▶ _Task to complete_:
Look through the records, and whenever a line includes the word "smallest", copy it.
***** Dataset records *****
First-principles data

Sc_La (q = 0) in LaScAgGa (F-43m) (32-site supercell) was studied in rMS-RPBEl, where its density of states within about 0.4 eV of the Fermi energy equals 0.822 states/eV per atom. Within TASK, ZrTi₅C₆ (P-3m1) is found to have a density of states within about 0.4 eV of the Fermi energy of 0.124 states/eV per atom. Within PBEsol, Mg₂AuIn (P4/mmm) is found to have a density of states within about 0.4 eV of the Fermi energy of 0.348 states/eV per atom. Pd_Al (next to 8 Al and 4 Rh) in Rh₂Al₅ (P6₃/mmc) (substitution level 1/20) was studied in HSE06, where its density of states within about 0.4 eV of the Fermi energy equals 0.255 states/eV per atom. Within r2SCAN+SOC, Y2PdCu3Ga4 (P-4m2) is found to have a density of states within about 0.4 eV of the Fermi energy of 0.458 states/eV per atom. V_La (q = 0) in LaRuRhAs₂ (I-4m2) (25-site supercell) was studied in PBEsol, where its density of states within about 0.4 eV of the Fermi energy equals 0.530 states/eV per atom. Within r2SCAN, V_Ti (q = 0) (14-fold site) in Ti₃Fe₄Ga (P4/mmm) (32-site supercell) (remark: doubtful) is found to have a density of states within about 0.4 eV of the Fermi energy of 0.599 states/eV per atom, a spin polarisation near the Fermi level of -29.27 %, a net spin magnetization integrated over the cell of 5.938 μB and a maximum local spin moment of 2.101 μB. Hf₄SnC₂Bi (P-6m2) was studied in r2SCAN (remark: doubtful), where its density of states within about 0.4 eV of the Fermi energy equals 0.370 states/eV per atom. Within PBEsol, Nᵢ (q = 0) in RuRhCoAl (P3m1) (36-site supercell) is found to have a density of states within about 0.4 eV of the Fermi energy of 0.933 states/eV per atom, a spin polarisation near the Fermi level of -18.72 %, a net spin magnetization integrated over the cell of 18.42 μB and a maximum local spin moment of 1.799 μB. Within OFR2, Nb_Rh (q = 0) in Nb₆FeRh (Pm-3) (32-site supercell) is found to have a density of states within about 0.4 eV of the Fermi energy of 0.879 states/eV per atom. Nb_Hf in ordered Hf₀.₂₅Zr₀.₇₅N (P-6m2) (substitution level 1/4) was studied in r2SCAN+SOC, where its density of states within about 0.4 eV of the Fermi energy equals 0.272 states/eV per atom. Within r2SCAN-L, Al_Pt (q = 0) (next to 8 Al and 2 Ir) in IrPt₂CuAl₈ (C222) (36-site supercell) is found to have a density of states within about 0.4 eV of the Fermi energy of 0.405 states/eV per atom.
*****
***** Dataset records *****
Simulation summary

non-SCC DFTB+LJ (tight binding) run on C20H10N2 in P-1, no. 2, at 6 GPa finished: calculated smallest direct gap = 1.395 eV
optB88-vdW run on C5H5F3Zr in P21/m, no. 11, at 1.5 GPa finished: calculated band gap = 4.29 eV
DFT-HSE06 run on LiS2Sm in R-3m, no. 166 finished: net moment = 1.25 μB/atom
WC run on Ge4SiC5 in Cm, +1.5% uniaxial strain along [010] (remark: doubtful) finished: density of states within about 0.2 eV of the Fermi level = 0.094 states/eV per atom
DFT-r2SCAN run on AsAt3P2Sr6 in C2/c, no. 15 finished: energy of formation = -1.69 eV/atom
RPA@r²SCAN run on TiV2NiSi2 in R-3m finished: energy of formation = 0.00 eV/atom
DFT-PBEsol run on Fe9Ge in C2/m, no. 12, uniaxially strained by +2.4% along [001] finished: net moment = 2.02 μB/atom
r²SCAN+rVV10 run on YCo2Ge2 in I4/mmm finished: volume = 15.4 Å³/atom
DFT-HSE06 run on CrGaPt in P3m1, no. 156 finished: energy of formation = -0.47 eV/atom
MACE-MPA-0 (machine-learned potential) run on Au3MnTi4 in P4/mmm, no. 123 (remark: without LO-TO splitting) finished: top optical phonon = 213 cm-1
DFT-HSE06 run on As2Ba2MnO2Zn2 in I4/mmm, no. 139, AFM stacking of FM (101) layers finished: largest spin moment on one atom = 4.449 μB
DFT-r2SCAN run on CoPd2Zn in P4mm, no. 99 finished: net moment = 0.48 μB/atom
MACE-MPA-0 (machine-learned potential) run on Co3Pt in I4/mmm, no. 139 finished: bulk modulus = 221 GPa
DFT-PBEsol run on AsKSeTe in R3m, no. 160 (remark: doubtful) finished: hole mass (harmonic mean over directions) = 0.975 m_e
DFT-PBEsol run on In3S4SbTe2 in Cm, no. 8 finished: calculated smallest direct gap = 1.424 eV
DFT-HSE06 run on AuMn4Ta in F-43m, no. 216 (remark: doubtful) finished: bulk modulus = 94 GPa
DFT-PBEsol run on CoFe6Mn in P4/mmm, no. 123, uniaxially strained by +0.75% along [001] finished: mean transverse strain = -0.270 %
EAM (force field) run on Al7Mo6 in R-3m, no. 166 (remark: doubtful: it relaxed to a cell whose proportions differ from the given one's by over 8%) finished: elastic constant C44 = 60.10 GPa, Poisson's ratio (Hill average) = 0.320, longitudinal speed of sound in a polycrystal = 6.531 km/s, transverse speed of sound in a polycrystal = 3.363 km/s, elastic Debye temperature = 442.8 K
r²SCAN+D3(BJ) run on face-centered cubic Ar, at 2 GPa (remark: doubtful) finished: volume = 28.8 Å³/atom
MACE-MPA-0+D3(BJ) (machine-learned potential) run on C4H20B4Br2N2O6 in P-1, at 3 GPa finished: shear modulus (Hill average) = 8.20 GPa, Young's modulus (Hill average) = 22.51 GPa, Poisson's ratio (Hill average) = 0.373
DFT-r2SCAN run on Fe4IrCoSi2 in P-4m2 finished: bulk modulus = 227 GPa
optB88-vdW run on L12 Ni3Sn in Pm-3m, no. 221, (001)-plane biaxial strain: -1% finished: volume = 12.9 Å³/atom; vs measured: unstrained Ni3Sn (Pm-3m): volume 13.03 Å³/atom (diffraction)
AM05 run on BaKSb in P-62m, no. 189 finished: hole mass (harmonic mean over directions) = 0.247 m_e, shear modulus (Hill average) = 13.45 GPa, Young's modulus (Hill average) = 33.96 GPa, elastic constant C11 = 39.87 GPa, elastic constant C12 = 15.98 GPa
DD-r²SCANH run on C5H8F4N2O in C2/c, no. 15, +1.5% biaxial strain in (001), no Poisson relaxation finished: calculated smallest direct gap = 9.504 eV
*****
▶ _Written response_:
non-SCC DFTB+LJ (tight binding) run on C20H10N2 in P-1, no. 2, at 6 GPa finished: calculated smallest direct gap = 1.395 eV
DFT-PBEsol run on In3S4SbTe2 in Cm, no. 8 finished: calculated smallest direct gap = 1.424 eV
DD-r²SCANH run on C5H8F4N2O in C2/c, no. 15, +1.5% biaxial strain in (001), no Poisson relaxation finished: calculated smallest direct gap = 9.504 eV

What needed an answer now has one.